While Freedomsburg thought that by making it easy and cheap to do business and taking a hands-off approach would attract all the investors, they unwittingly did just the opposite. By having no safeguards, they have created an environment that is far too risky. In the end, investors would like a project to be cheap and easy, of course, but those concerns pale in comparison to risk. By putting in place regulatory protections, Standarslandia has created a very safe (low risk) environment for investors.
So back to the question at hand. Should my reader’s town allow mobile homes within city limits? It is well within their right to do so, municipal government is charged with setting and maintaining the standards of the community. So the real question then is, is there a cost to lowering standards from previous levels or not having them at all?
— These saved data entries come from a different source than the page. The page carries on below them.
r²SCAN+rVV10 gives the band of the bend of SiH bonded to Ge and two Si (mixed with the bend of SiH bonded to three Si; 2 modes per cell) at the reacting site after the step SiH2Cl2(g) → SiHCl2* + H* (at two bonded surface atoms (bare Ge and bare Ge)) on H-terminated Si(110) (apart from the reaction site) (1.3 nm² cell) (remark: the product may have lower forms) a harmonic wavenumber of the lowest mode in the band of 627 cm⁻¹ and a max. harmonic freq. in the band of 638 cm⁻¹.
r²SCAN+rVV10 predicts that the band of the twist of GeH2 bonded to two Ge (mixed with the wag of GeH2 bonded to two Ge; 2 modes per cell) at the reacting site before the step H* + H* → H2(g) (with both atoms from the first of two neighbouring top atoms that aren't dimerised (GeH-H and GeH-H); each site atom also has an outer H) on Ge(001)(2×1)-H (2.6 nm² cell) has a harmonic wavenumber of the lowest mode in the band of 556 cm⁻¹ and a max. harmonic freq. in the band of 561 cm⁻¹.
r²SCAN+rVV10 predicts that the band of the bend of OH bonded to two Al (the lower in wavenumber of 2 such; 2 modes per cell) at the reacting site before the step O-H* + SiH2Cl2 → O-SiH2Cl* + HCl on surface-hydroxylated α-Al2O3(0001) with bridge-bonded OH at an areal density of 15.3 nm⁻² (1.4 nm² cell) (remark: such values missed their lab check in r2SCAN+rVV10; less sure, as it couples to atoms that were held) has a harmonic wavenumber of the lowest mode in the band of 777 cm⁻¹ and a max. harmonic freq. in the band of 809 cm⁻¹.
r²SCAN+rVV10 gives the band of the Si-O stretch of OH bonded to Si (mixed with the motion of the slab's own bonds; bend of OH bonded to Si; the higher in wavenumber of 2 such; 2 modes per cell) at the reacting site before the step O-H* + O-SiMe2(NMe2)* → (O)2SiMe2* + HNMe2 (earlier: SiMe2(NMe2)2 binds at O-H and loses NMe2 as HNMe2) on a-SiO2 (4.1 OH/nm²) (1.5 nm² cell) (remark: such values missed their lab check in r2SCAN+rVV10; one small patch, and a learned potential made the glass) a harmonic wavenumber of the lowest mode in the band of 981 cm⁻¹ and a max. harmonic freq. in the band of 999 cm⁻¹.
r²SCAN+rVV10 predicts that the band of the rock of CH3 bonded to Si (2 modes per cell) at the reacting site after the step N-H* + SiMe2(NMe2)2 → N-SiMe(NMe2)2* + CH4 on (0001) face of beta-Si3N4 carrying 6.0 NH2 sites and 6.0 NH sites per nm² (1.5 nm² cell) (remark: such values missed their lab check in r2SCAN+rVV10; the product may have lower forms) has a harmonic wavenumber of the lowest mode in the band of 792 cm⁻¹, a max. harmonic freq. in the band of 815 cm⁻¹, an ω_harm for an E-field along the surface normal of 793 cm⁻¹ and a harmonic IR band position for light polarized parallel to the surface of 812 cm⁻¹.
r²SCAN+rVV10 predicts that the band of the N-H stretch of weakly hydrogen-bonded NH bonded to three Ga (6 modes per cell) on GaN(10-10) with 1 ML OH atop surface Ga and 1 ML H atop surface N (one per site) (1.0 nm² cell) has a harmonic wavenumber of the lowest mode in the band of 3343 cm⁻¹ and a max. harmonic freq. in the band of 3347 cm⁻¹.
r²SCAN+rVV10 gives the band of the symmetric C-H stretch of CH3 bonded to N (4 modes per cell) at the reacting site after the step Hf(NMe2)4 → Hf(NMe2)3* + NMe2* on bare Ru(0001) (1.0 nm² cell) (remark: such values missed their lab check in r2SCAN+rVV10; the product may have lower forms) a harmonic wavenumber of the lowest mode in the band of 2879 cm⁻¹ and a max. harmonic freq. in the band of 2916 cm⁻¹.
r²SCAN+rVV10 gives the band of the symmetric N-H stretch of weakly hydrogen-bonded NH2 bonded to Al (3 modes per cell) at the reacting site after the step N-H* + HfCl4 → N-HfCl3* + HCl on AlN(10-10) with 1 ML NH2 atop surface Al and 1 ML H atop surface N (one per site) (0.9 nm² cell) (remark: noisy force constants; the product may have lower forms) a harmonic wavenumber of the lowest mode in the band of 3468 cm⁻¹ and a max. harmonic freq. in the band of 3480 cm⁻¹.
r²SCAN+rVV10 gives the band of the bend of OH bonded to two Hf (mixed with the wag of OH2 bonded to Hf; bend of OH bonded to Hf; the lower in wavenumber of 2 such; 5 modes per cell) on hydroxylated monoclinic HfO2(-111), with 2.3 terminal OH, 2.3 bridging OH and 2.3 H2O per nm² (1.3 nm² cell) (remark: such values missed their lab check in r2SCAN+rVV10) a harmonic wavenumber of the lowest mode in the band of 730 cm⁻¹ and a max. harmonic freq. in the band of 762 cm⁻¹.
r²SCAN+rVV10 gives the band of the antisymmetric C-H stretch of CH3 bonded to C (2 modes per cell) at the reacting site after the step EtSH → SEt* + H* (EtSH dissociates at a bond to H) on bare molybdenum (110) substrate (1.1 nm² cell) (remark: such values missed their lab check in r2SCAN+rVV10; the product may have lower forms) a harmonic wavenumber of the lowest mode in the band of 3088 cm⁻¹ and a max. harmonic freq. in the band of 3093 cm⁻¹.
r²SCAN+rVV10 gives the band of the skeletal bend at Zr bonded to seven O (mixed with the skeletal bend at Mo bonded to Cl and four O; 3 modes per cell) at the reacting site after the step O-H* + MoO2Cl2 → O-MoO2Cl* + HCl on hydroxyl-covered monoclinic ZrO2(-111) with 4.5 bridged OH groups per nm² (1.3 nm² cell) (remark: such values missed their lab check in r2SCAN+rVV10; the product may have lower forms; less sure, as it couples to atoms that were held) a harmonic wavenumber of the lowest mode in the band of 474 cm⁻¹, a max. harmonic freq. in the band of 526 cm⁻¹, an ω_harm for an E-field along the surface normal of 489 cm⁻¹ and a harmonic IR band position for light polarized parallel to the surface of 506 cm⁻¹.
r²SCAN+rVV10 gives the band of the symmetric C-H stretch of CH3 bonded to Si (3 modes per cell) at the reacting site after the step O-H* + SiMe3(NMe2) → O-SiMe3* + HNMe2 on hydroxylated MgO(111), with 13.1 bridging OH per nm² (0.9 nm² cell) (remark: such values missed their lab check in r2SCAN+rVV10; the product may have lower forms) a harmonic wavenumber of the lowest mode in the band of 2992 cm⁻¹ and a max. harmonic freq. in the band of 2996 cm⁻¹.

Unequivocally, there is a cost.
It is not an issue of mobile homes either, this is not a class argument. It has nothing to do with mobile homes or the socio-economic conditions of the people that own them, it has everything to do with the investments that have already been made in the neighborhood and standards that have already been set. A 1930’s craftsman neighborhood would be damaged just as much from a Mcmansion as it would from mobile homes. It is not an issue of who occupies the home, but the design of the home itself and the context in which it is in. How will changing the existing standard affect the neighborhood and those that have already invested in it?
On a side note, maybe cities struggling with these issues should contemplate addressing their affordable housing problem.
The issue we have to accept first before we can move forward with a decision, is that there are standards in the first place. That this not an all or nothing environment, this is not black or white, not take or leave, not all or nothing. What this isn’t, is an argument of whether or not there are standards. There are. We don’t going to debate if there is a speed limit, but decide what it will be. We don’t debate whether theft is illegal, but what constitutes theft and what the punishment shall be.
There is no debate as to whether or not there are rules and regulations pertaining to land-use. There are. The issue lies in determining where those standards lie. This is where a community must decide what is acceptable, what it wants to be, how does it want to appear and how shall it behave. It is entirely up to this particular community to drop its standards and allow anything to get built, but it would be wise to consider the cost of this. Would this approach benefit the community in any meaningful way? No, the idea of dropping these standards would go directly in the face of what the Supreme Court intended when it ruled 6-3 in favor of the City of Euclid. By upholding the city’s decision to put in place land-use standards, the court was giving Euclid permission to act on behalf of the public and their well-being. It isn’t a question of property rights in the end, but a question of what your city is wiling to accept and whether it will allow an individual’s preferences to diminish the health of the community as a whole.